Those are control joints, you need them. If you must fill them, fill them with something soft in the caulk type range. They need to be able to relieve the stress on the concrete floor to keep it from cracking if there's a problem, and they are a required thing. Don't fill them up with hard stuff, or if there's any issues, the cracks will go all over your floor.
Hmmmm, I wonder if I should paint the floors first with milk paint, and then pigment the caulk to match the milk paint and then caulk the lines? Would that even work?
We are putting down a big area rug that will hopefully cover most of the control joints, but it'd be nice to be able to somehow easily keep them free of gunk. They're so dirty!
Pearl Sutton wrote:Those are control joints, you need them..
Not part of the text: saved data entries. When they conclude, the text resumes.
crystal & space group & system & functional & remark & result & experimental value \\
\hline
Ti$_6$Co$_5$Cu(001) & Immm, no. 71 & 6.3 Å thick layer & DFT (r2SCAN) & doubtful & magnetic moment per atom 0.0 μB/atom & - \\
CaGe2O5 & Pbam & Si substituting for Ge (5-fold site), 1 in 8 & PBE0 & - & calculated largest spacing between adjacent energy levels near the Fermi level 5.663 eV; calculated energy separation between the highest filled and lowest empty states 5.663 eV & - \\
MgNbCo$_2$(110) & Fm$\bar{3}$m, no. 225 & 10.6 Å thick layer & DFT (r2SCAN) & - & specific surface energy 2.1 J m⁻² & - \\
ZrCoGe(100) & P4/nmm, no. 129 & 13.3 Å thick layer & DFT-PBEsol & - & calculated band-gap energy 0.0 eV & - \\
AgBS$_2$ & - & (001)-oriented film, ≈9-Å-thick layer with the outermost S substituted by O, indices in the ordered crystal's lattice basis & DFT (r2SCAN) & - & electron affinity χ 4.2 eV & - \\
AgInSe$_2$(010) & Pna2$_1$, no. 33 & 17.1 Å thick layer & HSEsol & - & calculated smallest valence-to-conduction band gap at the same k-point 1.460 eV & bulk AgInSe2 (I-42d): band gap 1.18 eV \\
NiCuAl3 & - & (11-20) film, about 8 Å thick & DFT-PBEsol & - & a 4.793 Å; unit-cell edge length b 10.24 Å; mean NN distance 2.434 Å; out-of-plane distance between the outermost atoms 7.028 Å & - \\
CaFePN & P4/nmm & - & MACE-MPA-0 (machine-learned potential) & - & cell volume per atom 13 Å3/atom & - \\
TaNi$_2$Si$_2$ & Fmmm, no. 69 & - & SG4 & - & cell volume per atom 13 Å3/atom & - \\
Al$_2$SiS(110) & I$\bar{4}$2d, no. 122 & 7.8 Å thick layer & DFT-PBEsol & - & specific surface energy 0.8 J m⁻² & - \\
NaAlP$_2$Se$_6$ & - & neutral sodium vacancy defect in a sheet, 40-site supercell & DFT-PBEsol & - & work function 6.1 eV & - \\
Zr3RuO & - & (110) film, about 9 Å thick (on the ordered crystal's own axes), with Hf for the outermost Zr & DFT (r2SCAN) & - & work function 3.5 eV & - \\
PtSbAs(001) & P2$_1$3, no. 198 & 6.2 Å thick layer & N12-SX & doubtful: it includes the strain energy of another functional's geometry & specific surface energy 1.0 J m⁻² & - \\
SnTaO3 & C2 & - & DFT (r2SCAN) & doubtful: the gap is so narrow that the bands may be crossed or inverted & calculated band-gap energy 0.1 eV & - \\
face-centered cubic Ni(311) & - & 11.5 Å thick layer & DFT-PBEsol & - & D(E) averaged from about 0.2 eV below to about 0.2 eV above E$_F$ 1.698 states/eV per atom; spin polarisation in the vicinity of the Fermi level -79.64 %; largest single-site spin moment (m$_{max}$) 0.742 μ_B & - \\
Cd$_4$Hg$_3$S$_5$Se$_2$ & Cm, no. 8 & iodine substitutional on selenium (next to 3 Cd and 1 Hg), sublattice concentration 1/6 & GAM & - & substitution energy 0.1 eV & - \\
Sc$_3$BiS$_6$ & P2$_1$/m, no. 11 & - & hybrid DFT (HSE06) & - & a 10.71 Å; unit-cell edge length b 3.808 Å; c-axis length 10.86 Å; crystallographic density D$_x$ 4.269 g/cm³; mean NN distance 2.598 Å; lattice angle β of the conventional cell 109.6 ° & - \\
BaSc$_4$Al$_5$(110) & P4/mmm, no. 123 & 9.8 Å thick layer & HSE03 & - & D(E) averaged from about 0.2 eV below to about 0.2 eV above E$_F$ 0.525 states/eV per atom & - \\
Sr$_5$N$_2$Se$_2$ & C2/m, no. 12 & - & DFT (r2SCAN) & - & Θ$_D$ (elastic) 257.2 K & - \\
YbRh$_2$Si$_2$ & I4/mmm, no. 139 & iron substitutional on rhodium, sublattice concentration 1/10 & MACE-MPA-0 (machine-learned potential) & - & substitution energy 1.2 eV & - \\
La$_9$In$_3$N$_2$ & P$\bar{3}$m1, no. 164 & - & mBEEF & - & D(E) averaged from about 0.4 eV below to about 0.4 eV above E$_F$ 0.832 states/eV per atom & - \\
ScBi$_3$Sb$_2$Te$_9$ & P3m1, no. 156 & tin substitutional on bismuth (site 3 of 3), sublattice concentration 1/9 & HSE06+D3(BJ) & doubtful: it includes the strain energy of another functional's geometry & substitution energy 0.0 eV & - \\
Y2FeC2 & C2/m & (001) surface, 16.9 Å film & DFT-PBEsol & - & D(E) averaged from about 0.2 eV below to about 0.2 eV above E$_F$ 0.670 states/eV per atom; spin polarisation in the vicinity of the Fermi level 11.37 %; largest single-site spin moment (m$_{max}$) 0.618 μ_B & - \\
Ba3LaRu2O9 & P63/mmc & Cl substituting for O (6-fold site), 1 in 18 & DFT (r2SCAN) & - & total spin moment per cell 5.011 μ_B; largest single-site spin moment (m$_{max}$) 0.794 μ_B & - \\
CsHg$_2$GaSe$_4$(010) & I222, no. 23 & 12.4 Å thick layer & DFT (r2SCAN) & - & ionization potential (IP) 5.8 eV & - \\
ordered In$_{0.2}$Ga$_{0.8}$As & I$\bar{4}$m2, no. 119 & - & r2SCAN+rVV10 & - & reciprocal of the direction-averaged inverse hole effective mass 0.106 m_0 & - \\
NbFeS$_5$ & P2$_1$/m, no. 11 & ultrathin sheet, N = 2 layers & hybrid DFT (HSE06) & doubtful: the cells may be in different spin or electronic states, so their differences needn't come from the stated change & D(E) averaged from about 0.2 eV below to about 0.2 eV above E$_F$ 0.096 states/eV per atom; spin polarisation in the vicinity of the Fermi level 14.61 %; largest single-site spin moment (m$_{max}$) 2.369 μ_B & - \\
LuPtSn & P31m, no. 157 & neutral lutetium vacancy defect, 27-site supercell & DFT-PBEsol & - & D(E) averaged from about 0.4 eV below to about 0.4 eV above E$_F$ 0.446 states/eV per atom & - \\
Ir$_4$Cu(101) & I4/m, no. 87 & 12.8 Å thick layer & r2SCAN+SOC & doubtful: it includes the strain energy of another functional's geometry & specific surface energy 2.9 J m⁻² & - \\
Nb$_5$Ir$_7$ & Pmm2, no. 25 & - & DFT-PBEsol & - & D(E) averaged from about 0.4 eV below to about 0.4 eV above E$_F$ 0.803 states/eV per atom & - \\
AgNiTe2 & R-3m & Pb substituting for Ag, 1 in 7 & DFT (r2SCAN) & - & D(E) averaged from about 0.4 eV below to about 0.4 eV above E$_F$ 0.566 states/eV per atom & - \\
Ni$_4$Al(001) & I4/m, no. 87 & 3.5 Å thick layer & hybrid DFT (HSE06) & doubtful: it includes the strain energy of another functional's geometry & specific surface energy 2.3 J m⁻² & - \\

Computed values

BaMg3Se4 (P63/mmc) was studied in r2SCAN (remark: without LO-TO splitting), where its highest Γ-point phonon frequency equals 307 cm⁻¹.
Ta6O (C2/m) (at 5 gigapascals) was studied in PBEsol (remark: without LO-TO splitting), where its highest Γ-point phonon frequency equals 673 cm⁻¹.
Mg2RuGa3 (R-3m) (-3% equibiaxial strain in (0001)) was studied in PBEsol (remark: without LO-TO splitting), where its highest Γ-point phonon frequency equals 342 cm⁻¹.
Zr2Pt2GaAs (I-42d) was studied in PBEsol (remark: without LO-TO splitting), where its highest Γ-point phonon frequency equals 240 cm⁻¹.
CO2 (C2) ((001)-plane biaxial strain: -3%, cell clamped out of plane) was studied in PBEsol (remark: without LO-TO splitting), where its highest Γ-point phonon frequency equals 1348 cm⁻¹. Experimentally, CO2 (alpha-CO2 (cubic), Pa-3) has a highest zone-centre phonon of 2344 cm⁻¹ (film, 65 K, infrared transmission spectroscopy).
Within r2SCAN, Cd2GeSe4 (I-42m) (+2.4% biaxial strain in the (001) plane, other dimensions held) (remark: without LO-TO splitting) is found to have a highest Γ-point phonon frequency of 275 cm⁻¹.
Al3Ga2Sb2As3 (Cm) (+1% equibiaxial strain in (001)) was studied in PBEsol (remark: without LO-TO splitting), where its highest Γ-point phonon frequency equals 344 cm⁻¹.
Within PBEsol, ZnGa2SiN4 (I-42m) (cell parameters taken from ZnIn2SiN4) (remark: without LO-TO splitting) is found to have a highest Γ-point phonon frequency of 651 cm⁻¹.
Within r2SCAN, Na2CaSiSe4 (I-42m) (remark: without LO-TO splitting) is found to have a highest Γ-point phonon frequency of 405 cm⁻¹.
InAl2NP2 (Imm2) was studied in PBEsol (remark: without LO-TO splitting), where its highest Γ-point phonon frequency equals 709 cm⁻¹.
Within MACE-MPA-0+D3(BJ) (machine-learned potential), ZnIn2SiN4 (I-42m) (on the lattice of ZnIn2GeN4) (remark: without LO-TO splitting) is found to have a highest Γ-point phonon frequency of 711 cm⁻¹.
NbNiCuIn (F-43m) (on the lattice of HfNiCuIn) was studied in r2SCAN (remark: without LO-TO splitting), where its highest Γ-point phonon frequency equals 171 cm⁻¹.
zinc-blende BP (F-43m) was studied in GFN1-xTB (tight binding) (remark: without LO-TO splitting), where its highest Γ-point phonon frequency equals 783 cm⁻¹. As measured, it has a highest zone-centre phonon of 794 cm⁻¹ (zinc blende, 300 K, Raman scattering).
Within r²SCAN+D3(BJ), CsRbLa2O4 (P-6m2) (+1.5% equibiaxial strain in (0001)) (remark: without LO-TO splitting) is found to have a highest Γ-point phonon frequency of 426 cm⁻¹.
Within r2SCAN, ordered Ta0.75Nb0.25Al (Pm) (remark: without LO-TO splitting) is found to have a highest Γ-point phonon frequency of 353 cm⁻¹.
cubic Laves phase YbCo2 (+3% equibiaxial strain in (001)) was studied in SOGGA (remark: without LO-TO splitting), where its highest Γ-point phonon frequency equals 298 cm⁻¹.
Within r2SCAN, Sc3VP4 (P3m1) (remark: without LO-TO splitting) is found to have a highest Γ-point phonon frequency of 372 cm⁻¹.
Within HSE06+D3(BJ), InGaS3 (Cmc21) (-2% [100] uniaxial strain) (remark: without LO-TO splitting) is found to have a highest Γ-point phonon frequency of 408 cm⁻¹.
Within HSE12s, Ti2Ni (I4/mcm) (remark: without LO-TO splitting) is found to have a highest Γ-point phonon frequency of 288 cm⁻¹.
Within PBEsol, rock-salt HfC (Fm-3m) (under uniaxial strain of +1.5% in the [110] direction, other dimensions fixed) (remark: without LO-TO splitting) is found to have a highest Γ-point phonon frequency of 454 cm⁻¹.
Within PET-OMat-S (machine-learned potential), Nb2PdSi2 (Immm) (remark: without LO-TO splitting) is found to have a highest Γ-point phonon frequency of 476 cm⁻¹.
IrGe2 (Pnnm) was studied in HSE06 (remark: without LO-TO splitting), where its highest Γ-point phonon frequency equals 279 cm⁻¹.
RhO2F6 (P-1) (at 2 GPa) was studied in rVV10 (remark: without LO-TO splitting), where its highest Γ-point phonon frequency equals 1576 cm⁻¹.
Within r2SCAN, Mg2CdHgZn2Te6 (P2) (-2.4% equibiaxial strain in (001)) (remark: without LO-TO splitting) is found to have a highest Γ-point phonon frequency of 281 cm⁻¹.
Within r2SCAN, SrSnWO6 (P312) (remark: without LO-TO splitting) is found to have a highest Γ-point phonon frequency of 782 cm⁻¹.
In3GaAl3P7 (R3m) was studied in PBEsol (remark: without LO-TO splitting), where its highest Γ-point phonon frequency equals 459 cm⁻¹.
NaLi2Ta3O6 (Cm) was studied in PBEsol (remark: without LO-TO splitting), where its highest Γ-point phonon frequency equals 629 cm⁻¹.
Sn2Ge2STe2Se (Pm) was studied in rVV10 (remark: without LO-TO splitting), where its highest Γ-point phonon frequency equals 236 cm⁻¹.
Within r2SCAN, CsZnP (P63/mmc) (remark: without LO-TO splitting) is found to have a highest Γ-point phonon frequency of 309 cm⁻¹.
Within PBEsol, Li2CaGeSe2S2 (Fmm2) (remark: without LO-TO splitting) is found to have a highest Γ-point phonon frequency of 391 cm⁻¹.
MgSnCl6 (R-3) was studied in PET-MAD-S 1.6 (machine-learned potential) (remark: without LO-TO splitting), where its highest Γ-point phonon frequency equals 311 cm⁻¹.
Within PET-MAD-S 1.6+D3(BJ) (machine-learned potential), chalcopyrite ZnSnSb2 (-3% [110] uniaxial strain) (remark: without LO-TO splitting) is found to have a highest Γ-point phonon frequency of 219 cm⁻¹.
Calculated properties

ZrSiC2 in R3m, at p = 5 GPa
functional: PET-MAD-S 1.6+D3(BJ) (machine-learned potential)
average volume per atom: 12.9 Å³/atom

dicalcium nitride in R-3m
functional: DFT (PBEsol)
average volume per atom: 23.2 Å³/atom
experiment: volume 24.02 Å³/atom (298 K, diffraction)

molybdenum phosphide in P-6m2
functional: SevenNet-0 (machine-learned potential)
average volume per atom: 14.6 Å³/atom
experiment: volume 14.35 Å³/atom (diffraction)

Ga2BaH2 in P-3m1
functional: DFT (PBE)
average volume per atom: 18.0 Å³/atom
experiment: volume 17.40 Å³/atom (diffraction)

fluorite CdF2 in Fm-3m, +2.4% biaxial strain in the (001) plane
functional: r2SCAN meta-GGA
average volume per atom: 13.5 Å³/atom
experiment: unstrained CdF2 (Fm-3m): volume 13.03 Å³/atom (diffraction)

hexagonal vanadium diboride, uniaxial strain ∥ [11-20]: +1.5%
functional: r2SCAN meta-GGA
average volume per atom: 7.8 Å³/atom
experiment: unstrained VB2 (P6/mmm): volume 7.93 Å³/atom (295 K, diffraction)

wurtzite boron phosphide, at p = 16 GPa
functional: DFT (PBEsol)
average volume per atom: 10.6 Å³/atom
experiment: BP (F-43m) at ambient pressure: volume 11.77 Å³/atom (diffraction)

2H-tin(IV) sulfide
functional: PBE+D3
average volume per atom: 23.3 Å³/atom

rock salt strontium selenide
functional: PET-OMat-S (machine-learned potential)
average volume per atom: 31.3 Å³/atom
experiment: volume 30.23 Å³/atom (diffraction)

tetragonal tin monophosphide
functional: r2SCAN meta-GGA
average volume per atom: 22.4 Å³/atom

Au2Pb in Fd-3m
functional: r2SCAN meta-GGA
average volume per atom: 21.7 Å³/atom
experiment: volume 20.75 Å³/atom (diffraction)

AlRu2Nb in P4/mmm
functional: DFT (PBE)
average volume per atom: 14.7 Å³/atom
experiment: AlRu2Nb (Fm-3m): volume 14.43 Å³/atom (diffraction)

fluorite-type LaH2 in Fm-3m
functional: DFT-LDA
average volume per atom: 14.3 Å³/atom
experiment: volume 15.17 Å³/atom (diffraction)

L10 PtPd in P4/mmm
functional: EAM (force field)
average volume per atom: 14.7 Å³/atom

Na8S3O in Pm-3m
functional: DFT (PBEsol)
average volume per atom: 20.7 Å³/atom

potassium cesium antimonide in Fm-3m, at p = 3 GPa
functional: PET-OMat-S+D3(BJ) (machine-learned potential)
average volume per atom: 33.9 Å³/atom

titanium in P6/mmm, at p = 12 GPa
functional: DFT (PBEsol)
average volume per atom: 15.1 Å³/atom
experiment: Ti (P63/mmc) at ambient pressure: volume 17.66 Å³/atom (diffraction)

boron nitride in F-43m, +1% equibiaxial strain in (111)
functional: PW91
average volume per atom: 6.0 Å³/atom
experiment: unstrained BN (F-43m): volume 5.91 Å³/atom (diffraction)

tantalum metal in Im-3m, at p = 16 GPa
functional: DFT (PBEsol)
average volume per atom: 16.5 Å³/atom
experiment: Ta (Im-3m) at ambient pressure: volume 18.06 Å³/atom (diffraction)

wurtzite cadmium selenide, at p = 4 GPa
functional: bond-order (force field)
average volume per atom: 26.0 Å³/atom
experiment: CdSe (P63mc) at ambient pressure: volume 28.05 Å³/atom (diffraction)

B1 titanium monocarbide
functional: DFT (PBEsol)
average volume per atom: 9.9 Å³/atom
experiment: volume 10.13 Å³/atom (diffraction)

B2 cobalt aluminide
functional: DFT-LDA
average volume per atom: 10.9 Å³/atom

TaNaN2 in R-3m, -0.8% equibiaxial strain in (11-20)
functional: DFT (PBEsol)
average volume per atom: 11.6 Å³/atom

tetragonal PbTiO3 in P4mm, -1% biaxial strain in the (001) plane
functional: LAK
average volume per atom: 13.9 Å³/atom
experiment: unstrained PbTiO3 (P4mm): volume 12.62 Å³/atom (298 K, diffraction)

NaI in Fm-3m
functional: PBEsol+D3
average volume per atom: 31.4 Å³/atom
experiment: volume 33.90 Å³/atom (diffraction)

Al2GaInP4 in I-42m
functional: DFT-LDA
average volume per atom: 21.0 Å³/atom

ordered Cd0.5Hg0.5Te in P-4m2
functional: Stillinger-Weber (force field)
average volume per atom: 33.8 Å³/atom

ordered Hf0.25Ti0.75N in Cmmm
functional: GFN1-xTB (tight binding)
average volume per atom: 9.3 Å³/atom

rock-salt PbSe in Fm-3m
functional: r2SCAN meta-GGA
average volume per atom: 29.5 Å³/atom
experiment: volume 28.67 Å³/atom (298 K, diffraction)

Cd2Ca in P6/mmm
functional: MACE-MPA-0 (machine-learned potential)
average volume per atom: 26.8 Å³/atom

B1 sodium fluoride
functional: PET-OMAD-S (machine-learned potential)
average volume per atom: 12.6 Å³/atom
experiment: volume 12.44 Å³/atom (303 K, diffraction)

6H-silicon carbide in P6_3mc, uniaxial strain ∥ [0001]: +0.8%
functional: MEAM (force field)
average volume per atom: 10.4 Å³/atom
experiment: unstrained SiC (6-layer polytype, P63mc): volume 10.36 Å³/atom (diffraction)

Pearl is quite right. These are deliberately introduced "fault planes" that will hopefully break the big concrete slab into neat rectangular smaller slabs if the supporting base underneath rises/falls/shifts. If the shift is extreme, here are methods like mud-jacking which can level out a the small slabs without having to jackhammer out the old floor and pour a new slab.
You could probably use lime mortar to fill those. It never gets really hard and if the slab starts to move, it will give (this is why it's so valuable in stonework and part of the reason really old stone buildings in places like England and Europe are still in good shape). Plain old lime putty with fine sand will work and milk paint will adhere to it without any trouble.
Its my understanding that those crack lines are only there as the slab dries and sets. They cause any cracking to be controlled rather than spread anywhere,
but once all is hardened and cracked I dont think much happens.
I think if settlement occurs it may happen along those same lines but it may be a fluke.
Coloured silicone or caulking as suggested would be a great filler.
Phil Stevens wrote:You could probably use lime mortar to fill those. It never gets really hard and if the slab starts to move, it will give (this is why it's so valuable in stonework and part of the reason really old stone buildings in places like England and Europe are still in good shape). Plain old lime putty with fine sand will work and milk paint will adhere to it without any trouble.
That premixed mortar looks like a really easy way to get the job done. If you get one of the bagged blends, the lower strength numbers will have more "give" in case the slab settles, with the tradeoff being a less durable finish. The thing about lime mortar is that repointing (refilling of the joints) is a periodic maintenance task on brick and stonework, so accepting that some wear will take place and that you might have to touch it up in ten or twenty years is part of the package.